Payroll provider ADP said Wednesday that businesses added just 119,000 jobs last month, far lower than a revised total of 201,000 jobs in March.
The number of jobs added was the fewest ADP has reported in seven months. Stock futures fell slightly after the report was released.
The survey covers hiring only in the private sector. And it has been known to deviate sharply from the government's figures, which will be released Friday. For example, the government said employers added just 120,000 jobs in March -- much lower than ADP's estimate.
Many economists said the ADP figures would not lead them to change their forecasts. Analysts expect the government will report Friday that employers added 163,000 jobs in April, according to a survey by FactSet. The unemployment rate is expected to stay at 8.2 percent.

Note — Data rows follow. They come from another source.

MnNi7 in Fm-3m, No. 225, iron-for-manganese substitution, 1 in every 4 substituted; r²SCAN; DOS within ~0.4 eV of E_F 0.912 states/eV per atom; degree of spin polarisation around E_F -66.80 %; net spin magnetic moment per cell 33.52 Bohr magnetons; highest spin magnetic moment among all atomic sites 3.601 Bohr magnetons
Ti5GeSi2 in Ama2; DFT-LDA; DOS within ~0.4 eV of E_F 0.753 states/eV per atom
RuRhAl2 in Fm-3m, No. 225; LAK (remark: doubtful); DOS within ~0.4 eV of E_F 0.340 states/eV per atom
Nb3Al8 in C2/m; vdW-DF2; DOS within ~0.4 eV of E_F 0.411 states/eV per atom
La4Co3PdGe4N4 in I-42m, No. 121; GGA-PBEsol; DOS within ~0.4 eV of E_F 0.446 states/eV per atom; ΔH_mix relative to LaPdGeN (P4/nmm) and LaCoGeN (P4/nmm) 0.675 meV/atom
YRu6P4 in P-6m2, No. 187; LAK; DOS within ~0.4 eV of E_F 0.415 states/eV per atom
KTiS2 in R3m, No. 160, neutral titanium vacancy, 28-atom supercell; HSE; DOS within ~0.4 eV of E_F 0.281 states/eV per atom
UFe4Al8 in C2/m, No. 12, cadmium-for-aluminum substitution (12-fold site), 1 in every 16 substituted; PBEsol+SOC; DOS within ~0.4 eV of E_F 0.943 states/eV per atom; net spin magnetic moment per cell 11.93 Bohr magnetons; highest spin magnetic moment among all atomic sites 1.452 Bohr magnetons; maximum on-site orbital magnetic moment (absolute value) 1.366 Bohr magnetons
Ti5Nb3C2N6 in Pm, Sn substituting for Nb (next to 1 C and 5 N), 1 in 6; GGA-PBEsol; DOS within ~0.4 eV of E_F 0.417 states/eV per atom
L10 FePt; MS0; DOS within ~0.4 eV of E_F 0.628 states/eV per atom; degree of spin polarisation around E_F -46.98 %; highest spin magnetic moment among all atomic sites 3.207 Bohr magnetons; vs measured: ordered moment = 2.8 μB (for Fe, by neutron diffraction, on a bulk sample)
CaPd6Bi in P4/mmm, No. 123; DFT-LDA; DOS within ~0.4 eV of E_F 0.565 states/eV per atom
InGa4P2Sb3 in Cm, S substituting for Sb (next to 2 Ga and 2 In), 1 in 9; GGA-PBEsol; DOS within ~0.4 eV of E_F 0.169 states/eV per atom
TaNbMoRh in F-43m, No. 216, gold-for-rhodium substitution, 1 in every 8 substituted; HSE; DOS within ~0.4 eV of E_F 0.681 states/eV per atom
YbRu2Si2 in I4/mmm, No. 139, neutral ytterbium vacancy, 25-atom supercell; BEEF-vdW; DOS within ~0.4 eV of E_F 0.491 states/eV per atom
AuCu6In in P-6m2, No. 187; rSCAN; DOS within ~0.4 eV of E_F 0.256 states/eV per atom
Nb3Rh in Pm-3n, No. 223, arsenic-for-rhodium substitution, 1 in every 8 substituted; r²SCAN; DOS within ~0.4 eV of E_F 0.802 states/eV per atom
NbIr in Pmma, No. 51; OFR2; DOS within ~0.4 eV of E_F 0.861 states/eV per atom
CaCo5 in P6/mmm; r²SCAN; DOS within ~0.4 eV of E_F 0.912 states/eV per atom; degree of spin polarisation around E_F -74.21 %; highest spin magnetic moment among all atomic sites 1.972 Bohr magnetons
TaWCo9Cu in R3m; r2SCAN+rVV10; DOS within ~0.4 eV of E_F 0.741 states/eV per atom; degree of spin polarisation around E_F -61.11 %; highest spin magnetic moment among all atomic sites 1.632 Bohr magnetons
UB2 in P6/mmm; HSE; DOS within ~0.4 eV of E_F 0.510 states/eV per atom
tetragonal SnO, yttrium-for-tin substitution, 1 in every 16 substituted; r²SCAN; DOS within ~0.4 eV of E_F 0.109 states/eV per atom
Mg7In in Fm-3m, No. 225, neutral indium vacancy, 64-atom supercell; r2SCAN+D3(BJ)-ATM (remark: doubtful); DOS within ~0.4 eV of E_F 0.370 states/eV per atom
MgLaPt in P31m, No. 157, neutral interstitial nitrogen, 27-atom supercell; r2SCAN+SOC; DOS within ~0.4 eV of E_F 0.613 states/eV per atom
Co2Al5 in P63/mmc, No. 194, germanium-for-aluminum substitution (next to 10 Al and 3 Co), 1 in every 20 substituted; r²SCAN; DOS within ~0.4 eV of E_F 0.264 states/eV per atom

Computed values

Task: estimate the GW (G₀W₀@HSE06) result for SrMg3SnN4 (space group Cm).
Answer: calculated band gap 2.49 eV

Task: estimate the WC result for Al2CTe (space group I-42d).
Answer: calculated band gap 0.63 eV

Q: What does HSE06+D3(BJ) give for PF3 (space group Ama2) (at 0.5 GPa)?
A: The calculated band gap is 7.24 eV.

Q: What does HISS give for Ti2Ru (space group P4/mmm, tetragonal)?
A: The calculated band gap is 0.00 eV.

Paul Ashworth, an economist at Capital Economics, said in a note to clients that the report "will renew fears of another spring slump in the labor market."
But he added that even if the government's report confirms weak hiring in April, "we would still expect employment growth to start picking up again in a few more months."
The report is the latest example of the conflicting signals currently being sent by economic data.
The job market has slowed from the start of the year. The economy created an average of 246,000 jobs per month from December through February.
And the number of people seeking unemployment benefits has increased in the past month, suggesting that companies have laid off more workers.
Still, other recent data has been positive. The manufacturing sector expanded at the fastest pace in 10 months in April, a private trade group said Tuesday. That report found that manufacturers had added workers at the fastest pace in a year.
That contrasts with the ADP report, which said manufacturers cut 5,000 jobs.
The disparity between ADP's and the government's figures could reflect the way each gathers employment figures.
The Bureau of Labor Statistics draws its data from a survey of employers in government and the private sector. ADP derives its figures from the payroll data it processes for about 344,000 U.S. companies that employ 21 million people. Macroeconomic Advisers then adjusts that count to try to reflect the entire U.S. private-sector workforce.
Even if job growth doesn't slow, the economy is growing too slowly to quickly lower the unemployment rate.
The economy grew at a 2.2 percent annual pace in the first three months of the year, slower than the 3 percent pace in the fourth quarter. Economists worry that isn't fast enough growth to support more hiring.